- 1 – This book is about how the Internet has transformed knowledge. More specifically, it is about how digital tools and data, used collaboratively and in distributed mode — our definition of e-research, which we elaborate later in this chapter — have changed the way researchers and scholars in the sciences, social sciences, and the humanities do their work. We argue that there has been a transformation in how knowledge is produced, creating online “ knowledge machines ”that now underpin how research is advancing. In changing the world of knowledge, these knowledge machines are also changing the wider world of how research is accessed and used by a wider public and reshaping the physical and social world we live in.
- 2 – In this book, we try to understand not just how networked technologies have changed the ways we consume knowledge but also how new technologies have reconfigured the ways that knowledge is generated.

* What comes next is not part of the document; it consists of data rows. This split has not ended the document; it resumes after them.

Calculated properties

* monoclinic BaCoSiO<sub>4</sub> [Cc]: PBEsol density 4.67 g/cm^3
* orthorhombic K<sub>2</sub>PtSb<sub>2</sub> [Cmcm]: r2SCAN+rVV10 density 5.39 g/cm^3, signed distance to the hull of all other phases (positive above) 8 meV/atom, crystal binding energy relative to isolated atoms 3.26 eV per atom
* triclinic Cu(NO<sub>3</sub>)<sub>2</sub> [P-1]: PBEsol density 2.66 g/cm^3
* Gd2PdAu [Fm-3m]: PBE density 10.99 g/cm^3, signed distance to the hull of all other phases (positive above) 47 meV/atom, crystal binding energy relative to isolated atoms 4.35 eV per atom, electronic density of states at the Fermi level N(E<sub>F</sub>) 0.91 per eV per atom
* monoclinic GdI<sub>2</sub> [P2/c]: r2SCAN+rVV10 density 6.21 g/cm^3, signed distance to the hull of all other phases (positive above) 96 meV/atom, crystal binding energy relative to isolated atoms 3.84 eV per atom, electronic density of states at the Fermi level N(E<sub>F</sub>) 0.57 per eV per atom
* monoclinic Na<sub>3</sub>Ni<sub>2</sub>O<sub>5</sub> [C2/m]: r2SCAN density 4.41 g/cm^3, signed distance to the hull of all other phases (positive above) 46 meV/atom, crystal binding energy relative to isolated atoms 4.02 eV per atom, electronic density of states at the Fermi level N(E<sub>F</sub>) 0.22 per eV per atom
* rhombohedral Mg<sub>2</sub>H<sub>3</sub>(BH<sub>4</sub>) [R-3m]: r2SCAN density 1.23 g/cm^3, signed distance to the hull of all other phases (positive above) 69 meV/atom, crystal binding energy relative to isolated atoms 2.79 eV per atom
* Mg2CdP2 [P-4m2]: BEEF-vdW density 3.24 g/cm^3
* 2H-MoSe<sub>2</sub>: r2SCAN+D4 density 6.68 g/cm^3, signed distance to the hull of all other phases (positive above) -238 meV/atom; vs experimental value: density 6.9 g/cm³ (2H)
* KV2O4 [Pmmn]: r2SCAN+U density 3.58 g/cm^3, signed distance to the hull of all other phases (positive above) 28 meV/atom
* rhombohedral ThCo<sub>3</sub>Cu<sub>2</sub> [R3m]: r2SCAN density 10.11 g/cm^3, signed distance to the hull of all other phases (positive above) 76 meV/atom, crystal binding energy relative to isolated atoms 4.68 eV per atom, electronic density of states at the Fermi level N(E<sub>F</sub>) 0.60 per eV per atom
* LuCu5S4 [C2/c]: r2SCAN density 6.25 g/cm^3, crystal binding energy relative to isolated atoms 4.28 eV per atom; vs experimental value: LuCu5S4 (hexagonal Cu5RTe4 type): density 5.77 g/cm³ (direct density measurement)
* orthorhombic ZrMn<sub>4</sub>P<sub>2</sub> [Cmmm]: r2SCAN density 6.68 g/cm^3, signed distance to the hull of all other phases (positive above) 150 meV/atom, crystal binding energy relative to isolated atoms 4.20 eV per atom, electronic density of states at the Fermi level N(E<sub>F</sub>) 0.35 per eV per atom
* tetragonal CsTl<sub>2</sub>NbSe<sub>4</sub> [I-42m]: r2SCAN+rVV10 density 5.94 g/cm^3, signed distance to the hull of all other phases (positive above) 12 meV/atom, crystal binding energy relative to isolated atoms 3.79 eV per atom
* tetragonal GeSi<sub>3</sub>O<sub>8</sub> [P-4]: PBE density 2.52 g/cm^3, signed distance to the hull of all other phases (positive above) 11 meV/atom, crystal binding energy relative to isolated atoms 6.01 eV per atom
* orthorhombic AgMgAlF<sub>6</sub> [Pmc2<sub>1</sub>]: r2SCAN density 4.23 g/cm^3, crystal binding energy relative to isolated atoms 4.73 eV per atom
* PbZrF6 [Ama2]: PBE density 3.30 g/cm^3, signed distance to the hull of all other phases (positive above) 31 meV/atom, crystal binding energy relative to isolated atoms 5.24 eV per atom; vs experimental value: PbZrF6 (Cmme): density 5.9 g/cm³
* monoclinic BaMg<sub>5</sub>P<sub>4</sub> [P2<sub>1</sub>/m]: r2SCAN+rVV10 density 2.85 g/cm^3, crystal binding energy relative to isolated atoms 3.46 eV per atom
* tetragonal YPt<sub>2</sub>B [I-42d]: PBE density 11.76 g/cm^3, signed distance to the hull of all other phases (positive above) 333 meV/atom, crystal binding energy relative to isolated atoms 6.06 eV per atom, electronic density of states at the Fermi level N(E<sub>F</sub>) 0.43 per eV per atom
* cubic antiperovskite La<sub>3</sub>AlN: r2SCAN density 5.73 g/cm^3, signed distance to the hull of all other phases (positive above) -65 meV/atom, crystal binding energy relative to isolated atoms 4.92 eV per atom, electronic density of states at the Fermi level N(E<sub>F</sub>) 0.46 per eV per atom
* tetragonal MgAlGe [P4/nmm]: r2SCAN density 3.69 g/cm^3, signed distance to the hull of all other phases (positive above) 139 meV/atom, crystal binding energy relative to isolated atoms 3.11 eV per atom, electronic density of states at the Fermi level N(E<sub>F</sub>) 0.34 per eV per atom
* ScMgTe2 [R3m]: r2SCAN density 5.16 g/cm^3, crystal binding energy relative to isolated atoms 3.66 eV per atom, electronic density of states at the Fermi level N(E<sub>F</sub>) 0.18 per eV per atom
* rhombohedral TlFe(SO<sub>4</sub>)<sub>2</sub> [R-3]: r2SCAN+U density 4.47 g/cm^3
* monoclinic NaCoCrF<sub>6</sub> [Pc]: PBE density 3.56 g/cm^3, crystal binding energy relative to isolated atoms 4.28 eV per atom
* hexagonal ZrNi<sub>3</sub>Be<sub>2</sub> [P-62m]: r2SCAN density 6.77 g/cm^3, signed distance to the hull of all other phases (positive above) 90 meV/atom, crystal binding energy relative to isolated atoms 4.91 eV per atom, electronic density of states at the Fermi level N(E<sub>F</sub>) 0.58 per eV per atom
* hexagonal LaMgNi<sub>8</sub>B<sub>2</sub> [P6/mmm]: r2SCAN density 7.50 g/cm^3, signed distance to the hull of all other phases (positive above) -14 meV/atom, crystal binding energy relative to isolated atoms 4.94 eV per atom, electronic density of states at the Fermi level N(E<sub>F</sub>) 0.27 per eV per atom
* monoclinic Cs<sub>3</sub>Na<sub>2</sub>ZrAs<sub>3</sub> [C2/m]: PBE density 3.98 g/cm^3, crystal binding energy relative to isolated atoms 2.78 eV per atom
* tetragonal CrSnF<sub>6</sub> [I4/mmm]: r2SCAN+U density 3.53 g/cm^3
* rhombohedral Cs<sub>2</sub>NiSnCl<sub>6</sub> [R-3m]: r2SCAN+rVV10 density 3.76 g/cm^3, signed distance to the hull of all other phases (positive above) 39 meV/atom, crystal binding energy relative to isolated atoms 3.45 eV per atom
* rhombohedral Li<sub>5</sub>PSe [R3m]: r2SCAN density 2.22 g/cm^3, signed distance to the hull of all other phases (positive above) 36 meV/atom, crystal binding energy relative to isolated atoms 3.01 eV per atom
* monoclinic KLa<sub>2</sub>NbO<sub>6</sub> [P2<sub>1</sub>/c]: r2SCAN density 5.42 g/cm^3, signed distance to the hull of all other phases (positive above) 83 meV/atom, crystal binding energy relative to isolated atoms 6.43 eV per atom
* SrCa2BiN [Pmma]: r2SCAN density 5.18 g/cm^3, signed distance to the hull of all other phases (positive above) 12 meV/atom, crystal binding energy relative to isolated atoms 3.76 eV per atom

- 3 – Because the instruments are, moreover, part of a single online system that is growing ever more powerful and integral to the research process, we argue that even if it may be too early to say that these machines are responsible for a “ revolution, ”we can say that they are responsible for the most important transformations of the sciences and humanities in our time and for the foreseeable future. This conclusion makes it worthwhile to examine the nature and implications of these transformations.
- In this book, our main focus is the production of new knowledge, primarily as it is undertaken by university researchers. But it is useful to put this topic in a broader perspective of what “ research ”can mean in the context of the Internet — if only to set the stage for defining e-research, which, we argue, is a subset of research. Indeed, as we shall see, one issue raised by the digital transformations of research is whether these broader and narrower topics have become more difficult to disentangle.
- The first form of Internet research is about the Internet as a social phenomenon.
- The second form of Internet research is about how the general public, students, and researchers use the Internet as an information source.
- 4 – The third form of Internet research is about the Internet as research tool and research method. In this case, the Internet can be seen as a means for measuring and discovering patterns of human behavior, online or offline.
- A fourth form of Internet research is about engineering and computer science: the research into advancing the underlying technologies that allow the Internet to function. Much of this work is happening in industry and in industrial/academic partnerships and involves the design of both the hardware (including routers, switches, and cables) and the software to keep the Internet running, growing, and improving.
- Our focus in this book is the fifth form of Internet research, which is somewhat less well known than the first four and involves understanding the Internet as an underlying research technology or infrastructure that is enabling advances in research practices across multiple disciplines and domains. The label sometimes attached to this perspective is e-research (Borgman 2007; Dutton and Jeffreys 2010b), which we define as the use of digital tools and data for the distributed and collaborative production of knowledge (Meyer and Schroeder 2009b) and which can be seen as a subset of digital research that takes place primarily at various research frontiers.
- 5 – It is important to note that throughout this book we take a broad view of the Internet, which according to this view encompasses not only the network but also the devices and tools connected to it. A purist might argue that “ the Internet ”refers only to the network of networks that uses the various layers in the Transmission Control Protocol/Internet Protocol (TCP/IP) model to transport data. Our broader view may be less technically accurate, but it is more accurate in terms of how to think about the Internet ’ s sociotechnical network. This idea of the Internet includes not only the underlying network devices and connections but also all the devices, sensors, applications, databases, networked tools, data, and content residing on these technologies, for without them the network itself is uninteresting and not powerful at all.
- 6 – And again, we also use the term research (or knowledge) to encompass science, social science, and humanities, but we separate science from nonscience in accordance with Schroeder (2007b). The demarcation of science from nonscience and labeling the study of the social as scientific are of course fraught with difficulties, and we return to this topic on a number of occasions.
- The main questions we want to address are, What difference have digital technologies made to research, and how have they changed the direction and the practice of research? There is a difficulty with these questions, and it is just as well to flag this problem at the outset: it is increasingly difficult to identify a single overall transformation brought about by e-research or networked digital technologies separately from the general effects of the Internet. Nevertheless, we argue that it is possible to pinpoint some consequences of a more specific set of research technologies (e-research) on knowledge production, with wider implications for the role of science and knowledge in society.